Prompt -
Will you return, word for word, only the lines from the top of the data below down to and including the one with "Simulated; not a measurement."?

Data block -
——————

3.325 48.819", "Ga 4.591 6.602 48.820", "As 4.593 9.060 48.816", "As -0.042 2.506 48.815", "As 2.275 5.783 48.815", "As 1.112 9.062 50.829", "As 3.429 2.508 50.828", "As 5.746 5.785 50.829", "Ga 3.428 0.051 50.811", "Ga 5.745 3.328 50.810", "Ga 1.110 6.605 50.810", "As 4.575 9.069 52.816", "As -0.059 2.515 52.816", "As 2.258 5.792 52.816", "Ga -0.062 0.060 52.824", "Ga 2.255 3.337 52.823", "Ga 4.572 6.614 52.824", "Ga 3.459 0.025 54.858", "Ga 5.777 3.302 54.857", "Ga 1.142 6.579 54.858", "As 1.126 9.049 54.816", "As 3.443 2.495 54.816", "As 5.761 5.772 54.816"]}, "run_times": ["r²SCAN relaxation in our DFT code, 15 runs (168 atoms): 237 to 710 s each on 16 vCPUs (AMD EPYC, Intel Xeon).", "search of the dopant's sites with the learned potential PET-MAD (168 atoms): 400 s on 16 vCPUs (AMD EPYC).", "r²SCAN single point in our DFT code, 14 runs (168 atoms): 106 to 1,222 s each on 16 vCPUs (AMD EPYC).", "r²SCAN single point in our DFT code, 6 runs (168 atoms): 485 to 728 s each on 32 vCPUs (AMD EPYC).", "r²SCAN relaxation in our DFT code (168 atoms): 669 s on 32 vCPUs (AMD EPYC).", "run in our DFT code that needed a larger machine (168 atoms): 3,141 s on 60 vCPUs (Intel Xeon).", "HSE06 single point in our DFT code, 4 runs (168 atoms): 229 to 466 s each on 60 vCPUs (Intel Xeon).", "HSE06 single point in our DFT code, 4 runs (168 atoms): 191 to 297 s each on 32 vCPUs (AMD EPYC).", "r²SCAN band edges of a bulk crystal in our DFT code, 4 runs (2 atoms): 4 to 11 s each on 16 vCPUs (AMD EPYC).", "HSE06 band edges of a bulk crystal in our DFT code, 2 runs (2 atoms): 6 to 10 s each on 16 vCPUs (AMD EPYC)."]}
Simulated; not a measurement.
{"step": "AlH2(iPr-amd)* → AlH(iPr-amd)* + H*", "abbreviations": {"iPr-amd": "N,N'-diisopropylacetamidinate, C8H17N2"}, "face": "CoAl(110)", "about": "Part of a network of reactions for the thermal atomic layer deposition of CoAl on itself. The slab was cut from the crystal at rev-vdW-DF2's lattice (a = 2.839 Å), and is 6.2 Å thick, with its lowest 50% of atoms held and Al and Co outermost. It's the face that NiAl and RhAl have lowest in rev-vdW-DF2, and its surface energy is 5% above that of CoAl's own lowest, (210), at the middle of the film's range of chemical potentials. In rev-vdW-DF2's tests of this slab with Cl, CO and an adatom, a finer k-mesh than the energies' moved an energy of adsorption by up to 0.02 eV (0.8%), a wider cell (where the site was the same) by 0.006 eV (0.3%), and more held layers by 0.04 eV (1.9%), where the percentages are of those energies' mean size. The clean slab has no moment in rev-vdW-DF2, but r²SCAN+rVV10 has a magnetic state that is 41 meV an atom lower, which isn't used.", "method": "Plane-wave PAW DFT in our DFT code. rev-vdW-DF2 made the structures and vibrations, from starts that learned potentials proposed, and r²SCAN+rVV10, optB88-vdW and RPBE are single points on those structures. optB88-vdW is close kin to rev-vdW-DF2, so their agreement shows little, and RPBE has no dispersion, so it binds large fragments too weakly. A star marks what is adsorbed. Each fragment is alone in its cell on a clean face, where a film that grows is crowded and rough. Energies are electronic, with no zero-point energy unless they say so. The slab is Al56Co56, with its lowest 56 atoms held, in a cell of 1.60 nm² by 25 Å, with a dipole correction. Its k-mesh is 2×2 shifted for structures and 2×2 shifted for energies, which are extrapolated from a Gaussian smearing of 0.2 eV. Each energy had a search for lower electronic states. rev-vdW-DF2's also tested for a magnet, and the other methods have spin only where it found one. Reactants and products are each at their lowest found, and apart, from runs that aren't among those timed here. Free molecules and solids were relaxed in rev-vdW-DF2 too, in cells and meshes of their own, and each method has one cutoff for them and the slab. Atoms count as bonded within 1.22 times the sum of their covalent radii plus 0.1 Å, and hollows of different stacking aren't told apart.", "search": "The learned potential PET-MAD began 18 scans and 40 guesses with the bonds half made, and refined the lowest, which it also tried at 24 other places. Another learned potential climbed from 32 copies of the lowest tops. DFT tried 4 of the lowest paths, and a lower one may exist. Moves between sites and conformers are taken to be faster than the step. One calculator jumped between all these structures, which is the likely cause of any warning on its trajectory's energy.", "known_errors": ["Against 15 barriers of small molecules on Ru, Rh, Ir and NiAl, derived from measurements (three are those of functionals that match molecular beams, one of them RPBE), the mean absolute error was 0.41 eV (46% of the mean size) in rev-vdW-DF2, 0.50 (55%) in r²SCAN+rVV10, 0.35 (39%) in optB88-vdW and 0.16 (18%) in RPBE. On average rev-vdW-DF2 put the 7 from the gas 0.56 eV (77%) too low, the 5 splittings on the surface 0.29 eV (31%) too low and the 3 recombinations 0.28 eV (22%) too high. In rev-vdW-DF2, 29 differences between them of over 0.2 eV (0.87 on average) were 58% off, and 86% had the right sign. So rev-vdW-DF2 missed our pass mark (0.2 eV and 25%, with differences under 50% off and 85% right in sign). RPBE met it. Trends between faces are barely tested. No measured case had a halogen, a precursor or a large ligand, or was on Mo or a silicide.", "In all 26 whole reactions that were checked against tabulated enthalpies (of metal halides, carbonyls and RuO₄), all four methods put the way from the gaseous precursor to the film too far uphill, by a mean 1.6 to 1.9 eV a molecule (47% to 57% of the mean size). Their spread doesn't show this error, and how it's shared among the steps is unknown.", "A random 162 steps were searched again on PET-MAD alone, about three times as hard and from another seed. In rev-vdW-DF2 its top was over 0.1 eV lower (about 14% of a typical barrier) in 24, and that much higher in 11. Only 10 of the lower ones were converged saddles that lead to the products, and those were at most 0.5 eV lower.", "As a test of the program alone, VASP made r²SCAN+rVV10 single points on the same structures for 83 steps of smaller fragments without spin. Its barriers differed from our DFT code's by a mean 0.003 eV (0.5% of their mean size), and by at most 0.01."], "outcome": "The top is a saddle that was converged on DFT's forces, with a negative curvature along its mode. DFT relaxations from its two sides gave the structures before and after it.", "top_above_the_reactants_eV": {"rev-vdW-DF2": 0.04, "r²SCAN+rVV10": 0.06, "optB88-vdW": 0.06, "RPBE": 0.04, "range": "0.02 eV, of values near zero (0.02 eV without RPBE)"}, "top_above_the_free_molecule_eV": {"rev-vdW-DF2": -3.89, "r²SCAN+rVV10": -4.4, "optB88-vdW": -3.8, "RPBE": -2.49, "range": "1.91 eV, 52% of their mean size (0.60 eV without RPBE)", "signs": "agree"}, "reaction_energy_eV": {"rev-vdW-DF2": -0.07, "r²SCAN+rVV10": -0.05, "optB88-vdW": -0.04, "RPBE": -0.06, "range": "0.03 eV, of values near zero (0.03 eV without RPBE)", "signs": "agree"}, "rates": {"about": "By transition-state theory, at kT/h over the highest in free energy of the top and the two sides, with no tunnelling, diffusion or count of equivalent paths. Where two fragments meet, a constant is per site, and is to be multiplied by both coverages. The adsorbate's atoms vibrate harmonically on a rigid slab, with imaginary modes and those under 50 cm⁻¹ raised to that, which understates the entropy of what is loosely bound.", "°C": [200, 300, 400], "forward": "In every method its free energy only falls, so it's at the theory's ceiling of kT/h, about 1e13 per s.", "backward": {"rev-vdW-DF2_zero_point_change_to_the_top_eV": -0.04, "rev-vdW-DF2_prefactor_over_the_top_at_300_°C_per_s": "3.6e+13", "log10_rate_constant_per_s": {"rev-vdW-DF2": [12.0, 12.3, 12.5], "r²SCAN+rVV10": [12.2, 12.4, 12.6], "optB88-vdW": [12.3, 12.5, 12.6], "RPBE": [12.1, 12.3, 12.5], "range": [0.3, 0.2, 0.1], "range_without_RPBE": [0.3, 0.2, 0.1]}}, "from_the_gas": {"about": "Of an ideal gas that is trapped at every collision, and then either leaves or takes this step, on 15 sites a nm².", "collisions_per_site_and_s_at_10_Pa": [6200.0, 5600.0, 5200.0], "log10_chance_per_collision": {"rev-vdW-DF2": [0.0, 0.0, 0.0], "r²SCAN+rVV10": [0.0, 0.0, 0.0], "optB88-vdW": [0.0, 0.0, 0.0], "RPBE": [0.0, 0.0, 0.0], "range": [0.0, 0.0, 0.0], "range_without_RPBE": [0.0, 0.0, 0.0]}}}, "in_rev-vdW-DF2": {"apart": {"AlH2(iPr-amd)*": "Al to 2 Al and 2 Co; H to 1 Co (×2)", "AlH(iPr-amd)*": "Al to 2 Al and 2 Co; H to 1 Co", "H*": "H to 2 Co"}, "along_the_path": {"before": {"eV_against_the_top_on_the_structures_mesh": -0.04, "parting_Al1–H29_Å": 1.95, "bonded": "Al to 2 Al and 2 Co; H to 1 Co (×2)"}, "top": {"eV_against_the_top_on_the_structures_mesh": 0.0, "parting_Al1–H29_Å": 2.33, "bonded": "Al to 2 Al and 2 Co; H to 1 Co (×2)"}, "after": {"eV_against_the_top_on_the_structures_mesh": -0.11, "parting_Al1–H29_Å": 2.94, "bonded": "Al to 2 Al and 2 Co; H to 2 Co; H to 1 Co"}}, "at_the_top": {"bonds_to_the_slab_Å": {"Al1–Co(s)": [2.38, 2.42], "Al1–Al(s)": [2.86, 2.87], "H29–Co(s)": [1.54], "H30–Co(s)": [1.54]}, "own_bonds_Å": {"Al1–C6": 2.36, "C2–C6": 1.5, "Al1–N7": 1.95, "C6–N7": 1.34, "N7–C8": 1.46, "C8–C10": 1.53, "C8–C14": 1.53, "Al1–N18": 1.94, "C6–N18": 1.34, "N18–C19": 1.46, "C19–C21": 1.53, "C19–C25": 1.53, "Al1–H30": 1.93}, "bader_charge_e": 0.45, "bader_charges_e": {"Al1": 2.06, "C2": 0.02, "C6": 0.97, "N7": -1.36, "C8": 0.39, "C10": 0.01, "C14": 0.01, "N18": -1.36, "C19": 0.39, "C21": 0.01, "C25": 0.01}, "work_function_eV": {"clean": 5.01, "with_it": 3.81}, "d_band_centre_of_the_bonded_atoms_when_clean_eV": -0.72, "largest_move_of_a_slab_atom_Å": 0.17, "wavenumbers_cm-1": "446i 7 31 43 49 52 61 87 92 101 106 118 125 191 233 236 238 243 259 267 271 298 306 392 419 428 439 441 502 549 565 606 744 810 820 872 893 895 910 918 919 1007 1010 1060 1106 1112 1127 1151 1160 1231 1289 1296 1330 1340 1342 1343 1352 1361 1363 1406 1419 1419 1424 1425 1432 1434 1436 1441 1442 1466 1485 1714 1717 2895 2899 2900 2902 2929 2931 2961 2972 2974 2980 2981 3004 3005 3007 3009 3025 3064", "structure_Å": "Al1 0.00 0.00 1.88; C2 -0.26 -0.15 5.72; H3 0.04 -1.13 6.12; H4 0.36 0.62 6.20; H5 -1.30 0.03 6.02; C6 -0.13 -0.09 4.23; N7 0.57 -0.95 3.48; C8 1.40 -2.04 3.99; H9 1.40 -1.99 5.09; C10 0.83 -3.40 3.58; H11 0.86 -3.52 2.49; H12 1.43 -4.22 4.02; H13 -0.21 -3.52 3.91; C14 2.85 -1.88 3.52; H15 3.49 -2.66 3.96; H16 2.92 -1.96 2.43; H17 3.25 -0.89 3.82; N18 -0.71 0.85 3.47; C19 -1.51 1.95 4.00; H20 -1.48 1.91 5.10; C21 -2.97 1.83 3.57; H22 -3.06 1.92 2.47; H23 -3.58 2.63 4.01; H24 -3.40 0.86 3.86; C25 -0.91 3.30 3.58; H26 -1.48 4.13 4.02; H27 0.14 3.38 3.89; H28 -0.96 3.41 2.48; H29 -1.86 -1.24 1.21; H30 1.54 1.09 1.46; Al(s) 1.24 -1.64 -0.11; Al(s) -1.14 1.73 -0.11; Co(s) -1.12 -0.79 -0.07; Co(s) 1.21 0.86 -0.03"}}, "notes": ["Whatever has over nine atoms other than H is in a wider cell than the rest. Each energy is taken against its own cell's clean slab.", "No barrier was sought between the gas and its adsorbed state."], "run_times": ["a search for a fragment's poses with the learned potential PET-MAD (142 atoms): 1,303 s on 16 vCPUs (AMD EPYC).", "a search for a step's saddles with the learned potential PET-MAD (142 atoms): 1,065 s on 16 vCPUs (AMD EPYC).", "rev-vdW-DF2 search for a saddle and its ends in our DFT code, with the learned potential PET-MAD choosing the steps, 2 runs (142 atoms): 456 to 922 s each on 16 vCPUs (AMD EPYC).", "rev-vdW-DF2 relaxation of a slab in our DFT code (112 atoms): 90 s on 16 vCPUs (AMD EPYC).", "rev-vdW-DF2 single point on a slab in our DFT code, with a search for lower electronic states, 3 runs (112 to 142 atoms): 39 to 8,995 s each on 16 vCPUs (AMD EPYC, Intel Xeon).", "r²SCAN+rVV10 single point on a slab in our DFT code, with a search for lower electronic states, 2 runs (112 to 142 atoms): 229 to 365 s each on 16 vCPUs (AMD EPYC, Intel Xeon).", "optB88-vdW single point on a slab in our DFT code, with a search for lower electronic states, 2 runs (112 to 142 atoms): 59 to 216 s each on 16 vCPUs (AMD EPYC, Intel Xeon).", "RPBE single point on a slab in our DFT code, with a search for lower electronic states, 2 runs (112 to 142 atoms): 37 to 71 s each on 16 vCPUs (AMD EPYC, Intel Xeon).", "searches for saddles and their ends with a learned potential, and not DFT (142 atoms): 22 s on one shared H100.", "rev-vdW-DF2 force constants of an adsorbate by finite differences in our DFT code, 5 runs (142 atoms): 914 to 1,824 s each on 16 vCPUs (AMD EPYC, Intel Xeon)."]}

——————

Answer for this exercise -
3.325 48.819", "Ga 4.591 6.602 48.820", "As 4.593 9.060 48.816", "As -0.042 2.506 48.815", "As 2.275 5.783 48.815", "As 1.112 9.062 50.829", "As 3.429 2.508 50.828", "As 5.746 5.785 50.829", "Ga 3.428 0.051 50.811", "Ga 5.745 3.328 50.810", "Ga 1.110 6.605 50.810", "As 4.575 9.069 52.816", "As -0.059 2.515 52.816", "As 2.258 5.792 52.816", "Ga -0.062 0.060 52.824", "Ga 2.255 3.337 52.823", "Ga 4.572 6.614 52.824", "Ga 3.459 0.025 54.858", "Ga 5.777 3.302 54.857", "Ga 1.142 6.579 54.858", "As 1.126 9.049 54.816", "As 3.443 2.495 54.816", "As 5.761 5.772 54.816"]}, "run_times": ["r²SCAN relaxation in our DFT code, 15 runs (168 atoms): 237 to 710 s each on 16 vCPUs (AMD EPYC, Intel Xeon).", "search of the dopant's sites with the learned potential PET-MAD (168 atoms): 400 s on 16 vCPUs (AMD EPYC).", "r²SCAN single point in our DFT code, 14 runs (168 atoms): 106 to 1,222 s each on 16 vCPUs (AMD EPYC).", "r²SCAN single point in our DFT code, 6 runs (168 atoms): 485 to 728 s each on 32 vCPUs (AMD EPYC).", "r²SCAN relaxation in our DFT code (168 atoms): 669 s on 32 vCPUs (AMD EPYC).", "run in our DFT code that needed a larger machine (168 atoms): 3,141 s on 60 vCPUs (Intel Xeon).", "HSE06 single point in our DFT code, 4 runs (168 atoms): 229 to 466 s each on 60 vCPUs (Intel Xeon).", "HSE06 single point in our DFT code, 4 runs (168 atoms): 191 to 297 s each on 32 vCPUs (AMD EPYC).", "r²SCAN band edges of a bulk crystal in our DFT code, 4 runs (2 atoms): 4 to 11 s each on 16 vCPUs (AMD EPYC).", "HSE06 band edges of a bulk crystal in our DFT code, 2 runs (2 atoms): 6 to 10 s each on 16 vCPUs (AMD EPYC)."]}
Simulated; not a measurement.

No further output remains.